The statement by the UAE telecom operator, which owns 27.46 per cent stake in the Saudi Arabian company, however, failed to bolster Mobily shares and it fell on the Saudi bourses for the third straight day by 10 per cent to 58.50 Saudi riyals (Dh57.27) on Thursday, taking the stock’s losses to 27 per cent since it resumed trading on Tuesday.

Etisalat also closed 0.44 per cent lower at Dh11.40 on the Abu Dhabi Stock Exchange.

Mobily slashed its profits for 2013 and the first half of 2014, citing accounting errors, by a combined 1.43 billion riyals on Monday.

“We understand further that the Mobily Board/audit committee has commenced a thorough review of the matter and we are discussing with them further action that might be taken,” Etisalat said in a statement.

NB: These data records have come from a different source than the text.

DFT (PBEsol) run on ordered In0.5Al0.5N (I-42d), (001)-plane biaxial strain: +1.2% finished: V/N = 12.8 Å3/atom
DFT (PBEsol) run on AgCrHfS4 (P2/m) finished: V/N = 19.3 Å3/atom
PET-OMat-S+D3(BJ) (machine-learned potential) run on YGaAl2N4 (P3m1), -2% uniaxial strain along [0001] finished: V/N = 12.3 Å3/atom
r2SCAN meta-GGA run on beta-Zr finished: V/N = 23.0 Å3/atom; vs experiment: volume 23.72 Å³/atom (diffraction)
DFT (PBE) run on VRb7As4 (Pmn21) finished: V/N = 37.3 Å3/atom
PET-OMat-S (machine-learned potential) run on Al4Co6TiTa (Pmm2), (001)-plane biaxial strain: -1.5% finished: V/N = 12.3 Å3/atom
DFT (PBE) run on Ru4Co (R-3m) finished: V/N = 13.4 Å3/atom
DFT-LDA run on Fe2PCl (P4mm) (remark: doubtful) finished: V/N = 15.0 Å3/atom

{"formula": "Cr2SnF8", "sg": "No. 2", "xc": "hybrid DFT (HSE06)", "theoretical minimum vertical gap between the valence and conduction bands [eV]": 3.93}
{"formula": "CaCuP", "sg": "No. 194", "xc": "hybrid DFT (HSE06)", "theoretical minimum vertical gap between the valence and conduction bands [eV]": 1.35}
{"formula": "Mo2SeS3", "sg": "Pnma", "xc": "hybrid DFT (HSE06)", "theoretical minimum vertical gap between the valence and conduction bands [eV]": 1.94, "theoretical Eg^SOC [eV]": 1.53, "experimental value": "Mo2SeS3 (alloy, P63/mmc): optical gap = 1.79 eV (1 layer, photoluminescence)"}
{"formula": "lead metasilicate", "sg": "No. 15", "xc": "hybrid DFT (HSE06)", "theoretical minimum vertical gap between the valence and conduction bands [eV]": 4.42, "theoretical Eg^SOC [eV]": 4.04}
Computed values

r2SCAN predicts that a Zn atom (neighbours O at 1.85 and 1.96 Å; H at 1.55 Å; nearest metal In at 3.24 Å; 1.55 Å from the defect) at interstitial H (charge -1; as H on metal; nearest metals Zn at 1.6 Å, In at 2.5 Å, Zn at 2.7 Å, Zn at 3.0 Å and In at 3.1 Å) in amorphous InGaZnO4 of low density (4.75 g/cm³) (remark: not checked against measurements; a learned potential made the glass; usually not the lowest form at this charge; includes a lasting rearrangement of the glass; without the cell's charged background, about 0.2 eV higher per unit of positive charge; with the core hole its sign may differ) has a Zn 1s XPS binding energy shift (initial-state approximation) referenced to the mean of all Zn sites in the defect-free film of 0.95 eV and a change in the atom's initial-state Zn 1s binding energy on introducing the defect of 0.40 eV.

Etisalat had slashed its profits by Dh162 million due to the accounting errors. It is also in coordination and contact with Saudi Arabian Government authorities and will be keeping them fully apprised of actions taken.

“We are entering a transformation phase with Mobily which we are confident will further add to our future growth and the strength of our offering throughout the Kingdom,” Ahmad Abdul Karim Julfar, chief executive officer of Etisalat Group, said recently.

Saudi is an important market for Etisalat as it believes in its growth potential and the opportunities it brings to Mobily. Moreover, international operations are contributing 48 per cent to the group’s revenue as of third quarter and hopes that international operations will continue to grow on track to contribute at least 50 per cent of its overall revenues.

Mobily contributed Dh1.18 billion to Etisalat’s Dh7.08 billion profit in 2013 and Dh469 million to Etisalat’s Dh6.75 billion profit for the nine months this year.